Architects and clients are now very aware of the need to reduce carbon emissions and improve energy efficiency in the design of buildings, and this is reinforced by the government’s legal undertakings / statutory legislation with improved Building Regulations – but what about designing to allow for the effects of climate change itself?
This article in the RIBA Journal gives a good summary of where designers should anticipate some potential problems in an attempt to ‘future-proof’ buildings. The above table (from the Technology Strategy Board‘s ‘Design for Future Climate’) succinctly shows the range of considerations and impacts.
The article mentions three particular considerations:
- Airtightness equals summer overheating – airtightness is good and solar insolation is good but, together with projected climate change, the risk of summer overheating will only increase. SAP methodology and Building Regulations currently take account of summer overheating, but the old instinct that opening a window will solve everything may no longer be good enough. Architectural passive design is much better than mechanical ventilation.
- Historical weather data is superseded by the effects of climate change – when you think about it this is perhaps self-explanatory, but realistic modelling will be more and more important.
- Increased rainfall – particularly increased rainfall intensity and the increased frequency of heavy rainfall will lead to bigger gutters at the very least, or at least a more sophisticated calculation and a decision on risks. This also underlines the importance of sustainable design with, for example, the principles of the BRE’s Code for Sustainable Homes (surface run-off, SUDS etc).
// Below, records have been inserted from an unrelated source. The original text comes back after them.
Predictions of a model fitted to DFT (not first-principles results).

## Zr6P2B in C2/m
ML-DFT-r2SCAN results
reflectance (450 nm): 46.5 %

## PmCr2BF12 in P-42m
ML-r2SCAN+U results
electron density of states mass: 8.4 m_e

## LaNi2Pd in P4/mmm
ML-DFT-r2SCAN results
Young's modulus: 107 GPa

## SnSc3C2 in P6_3/mmc
ML-DFT-r2SCAN results
vibrational free energy (100 K): 55.0 meV/atom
According to ML-r²SCAN, LiPd3Zn2 (space group P-3m1) has a density of 9.3 g/cm³.

At the ML-r²SCAN level, CuFe7 (space group I4/mmm, No. 139) shows a density of 7.98 g/cm³.

At the ML-r2SCAN+rVV10 level, NO2AsF6 (space group C2/m, No. 12) shows a density of 3.09 g/cm³.

According to ML-r²SCAN, NaO2 (sodium superoxide) (space group P4_2/mnm, No. 136) has a density of 2.29 g/cm³.

At the ML-r²SCAN level, ScPdGa2Pt (space group I-4m2) shows a density of 9.6 g/cm³.

According to ML-r2SCAN+rVV10, In3AlGa4 (space group I-42m) has a density of 6.00 g/cm³.

At the ML-r²SCAN level, In2Hf3N (space group R3m, No. 160) shows a density of 11.6 g/cm³.

According to ML-r²SCAN, Ti2Nb4Al6Ir3Os3 (space group Pm) has a density of 10.7 g/cm³.

At the ML-r2SCAN+rVV10 level, GeB2Se6 (space group P2_1/c, No. 14) shows a density of 4.38 g/cm³.

According to ML-GGA-PBEsol, TiTa2Sc2Hf7C12 (space group P6_3/mmc, No. 194) has a density of 11.0 g/cm³.

According to ML-HSE, InTl3O6 (space group Ia-3, No. 206) has a density of 9.5 g/cm³.

According to ML-r2SCAN+rVV10, BiYTe3 (space group R-3m, No. 166) has a density of 6.47 g/cm³.

According to ML-r2SCAN+rVV10, RbLiN2H4 (space group Pnma, No. 62) has a density of 2.40 g/cm³.

According to ML-HSE, CeBa4O6 (space group R-3c, No. 167) has a density of 6.10 g/cm³.

According to ML-r²SCAN, TbZn (space group P4/nmm, No. 129) has a density of 8.52 g/cm³.

According to ML-r2SCAN+rVV10, BiNiSe3 (space group C2/m, No. 12) has a density of 7.35 g/cm³.

According to ML-r²SCAN, Nb10Si2Sn3Rh25 (space group Pbam) has a density of 10.9 g/cm³.

At the ML-r²SCAN level, Na2Sb (space group P4_2/nmc, No. 137) shows a density of 3.18 g/cm³.

At the ML-r²SCAN level, ScBa2F7 (space group P2_1/c, No. 14) shows a density of 4.90 g/cm³.

According to ML-r2SCAN+U, VCdSiO4 (space group Imma, No. 74) has a density of 5.47 g/cm³.

According to ML-r²SCAN, Sn2NbZr2 (space group Immm, No. 71) has a density of 7.68 g/cm³.

According to ML-r²SCAN, Co3AuZn3Si2 (space group I4_132, No. 214) has a density of 9.05 g/cm³.

At the ML-r²SCAN level, Hg2Pd3Ni2 (space group Cmmm, No. 65) shows a density of 12.8 g/cm³.

According to ML-r²SCAN, AlMg3N3 (space group R3m, No. 160) has a density of 2.85 g/cm³.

The manifestation of predicted climate change would, of course, pose significant challenges to all of society in many ways, but architects, and clients too, will need to be aware of the potential impacts and costs. Therefore we will need to update our methodologies accordingly – similar to the way that rising energy costs have forcefully brought home the need to increase energy-efficiency.
If, as we’ve quoted before, 80% of what will be our housing stock in 2050 has already been built, the need for retrofit is huge, and also the need to future-proof for the impact of climate change is all the more pressing.